As a precursor to the main events of Pirates Week, a 5k run had been organised through the centre of George Town, and as part of his marathon training Barny had decided to enter. He finished 53rd out of a field of around 200, which he was not particularly happy with, but is not too bad considering it was his first race for many years. 







The festival formally opened on Friday 9 November with a huge fireworks display over George Town harbour, and we joined some friends for dinner at Casanova's on the waters edge towards the North end of George Town to enjoy some pasta while we watched the display. Unfortunately it seemed that half the island had had the same idea, so the waiters were struggling to cope keeping up with the orders, but the impressive fireworks display made up for the rather shoddy service.


















The afternoon of Saturday 10th November was the main event of the festival - the invasion of the pirates. During the invasion a band of maurauding "pirates" (in reality a motley assortment of lawyers, accountants and dive instructors) attempt to invade the island, and are repulsed by a band of "redcoats" (also a motley assortment of lawyers, accountants and dive instructors), and a pitched "battle" (lots of running around, waving swords and shouting "Gaarrr" at the top of your voice) is pitched in the streets of George Town.
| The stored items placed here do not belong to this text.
DFT results

## Ta2MoTcNi2B4 (Pmm2)
DFT-r2SCAN results
phonon-limited resistivity at 300 K along the best direction in r2SCAN: 32.74 μΩ cm
ratio of the highest to the lowest resistivity by direction in r2SCAN: 3.39
phonon-limited resistivity at 77 K by Ziman's formula in r2SCAN: 4.75 μΩ cm
rise of the phonon-limited resistivity with temperature at 300 K in r2SCAN: 0.420 % per K
Drude lifetime of the electrons at 300 K in r2SCAN: 13.1 fs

As a build up there was some entertainment for the crowds in the form of a demonstration by Caymanjetpack.com of their new toy - a water powered jet pack. For all those boys who have grown up watching Bond films and dreaming of the day they could have their own Thunderball jet pack, the time has now come.
 



The device works by pumping sea water through a 10m hose to a back pack with adjustable nozzles, shooting the water out at high pressure and thereby lifting the wearer off the ground. The nearest equivalent is probably riding a high pressure fire hose, but either way it looks pretty cool. It has certainly moved up the christmas wish list for Santa this year...!
Anyway, back to the pirates. The maurading mob far outnumbered the redcoats, who were quickly overpowered and this year the governor was successfully stolen, following which the way was paved for a "victory" parade of floats sponsored by various Caymanian businesses and promoting various aspects of Cayman. Our favourite was the East End float celebrating the survival of a local sailor from a ship wreck, complete with a moving papier mache shark...
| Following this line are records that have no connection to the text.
Simulation summary

compound & system & functional & remark & reaction energy ΔE for taking up the ligand [eV] \\
\hline
unmodified α-Al2O3(0001) surface & reaction Al* + Hdmae(g) → Al(dmae)* + H* (on O) (dmae = 2-dimethylaminoethoxide) at a top Al atom (originally bonded to 3 O), 1.37 nm² cell & rev-vdW-DF2//r2SCAN+rVV10 & not checked against measurements & -3.24 \\
In2O3(111) (bixbyite, Ia-3, fluorinated surface, 3.4 F/nm²) & reaction InBr* + F* + SiBr4(g) → InBr2* + SiFBr3(g) at a top In atom (originally bonded to 3 O and 3 F), 1.78 nm² cell & HSE06-D3(BJ)//r2SCAN+rVV10 & not checked against measurements; a state may be metastable & -1.12 \\
amorphous AlF3 & reaction AlI* + F* + SiI4(g) → AlI2* + SiFI3(g) at a top Al atom (originally bonded to 5 F), 1.39 nm² cell & r2SCAN+rVV10 & not checked against measurements; one site of one small amorphous model & 0.13 \\
Cl-covered monoclinic HfO2(-111), 9.2 Cl atoms/nm² & reaction Hf* + NMe3(g) → Hf(NMe3)* at a top Hf atom (originally bonded to 4 O and 3 Cl), 1.31 nm² cell & RPBE//r2SCAN+rVV10 & not checked against measurements; includes the strain of a crowded layer; may include a rearrangement of the surface & -2.63 \\
beta-ZrF4 (-111) & reaction ZrBr* + F* + HBr(g) → ZrBr2* + HF(g) at a top Zr atom (originally bonded to 6 F), 1.80 nm² cell & RPBE//r2SCAN+rVV10 & not checked against measurements; a state may be metastable & 0.86 \\
amorphous HfF4 & reaction Hf(acac)* + F* + Sn(acac)2(g) → Hf(acac)2* + SnF(acac)(g) at a top Hf atom (originally bonded to 6 F), 1.39 nm² cell & r2SCAN+rVV10 & not checked against measurements; a state may be metastable; one site of one small amorphous model & -0.52 \\
fluorinated wurtzite ZnO(10-10) with 11.9 F/nm² & reaction Zn(acac)* + F* + Hacac(g) → Zn(acac)2* + HF(g) at a top Zn atom (originally bonded to 4 F and 1 O), 1.34 nm² cell & r2SCAN+rVV10 & not checked against measurements; crowded by its periodic images; the surface is metastable, as it has a lower form & -0.60 \\
bare (010) surface of β-Ga2O3 & reaction Ga(tfac)* + Htfac(g) → Ga(tfac)2* + H* (on O) (tfac = trifluoroacetylacetonate) at a top Ga atom (originally bonded to 3 O), 1.37 nm² cell & rev-vdW-DF2//r2SCAN+rVV10 & not checked against measurements; crowded by its periodic images; the surface is metastable, as it has a lower form & -2.44 \\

The Piratical festivities continued throughout the week, but unfortunately some of us out here have to work, so we weren't able to take full advantage of the fun. However, the following Saturday saw further Pirate antics, and also running. This time it was a 10k race, with the promise that you would be running to Hell and back. Literally.

For those of you who are not versed in the geography of the Cayman Islands, Hell is a settlement in the West Bay area, where you can see a fantastical limestone moonscape. And it has its own resident devil (and a post box so you can send a card from Hell to your loved ones...). Once again Barn had decided to sign up for the run (as preparation for his half marathon), and so found himself standing on a portion of West Bay road at 6.30am being told to "Go to Hell" - along with 300 others.

The festivities were rounded off with a ritual sentencing of the Pirates, another parade and yet more fireworks. If we paid tax here, we may have been saddened to see our tax dollars going up in smoke, but then it was such a good show maybe we should be happy the government choose to spend some of their money putting on such a fantastic show!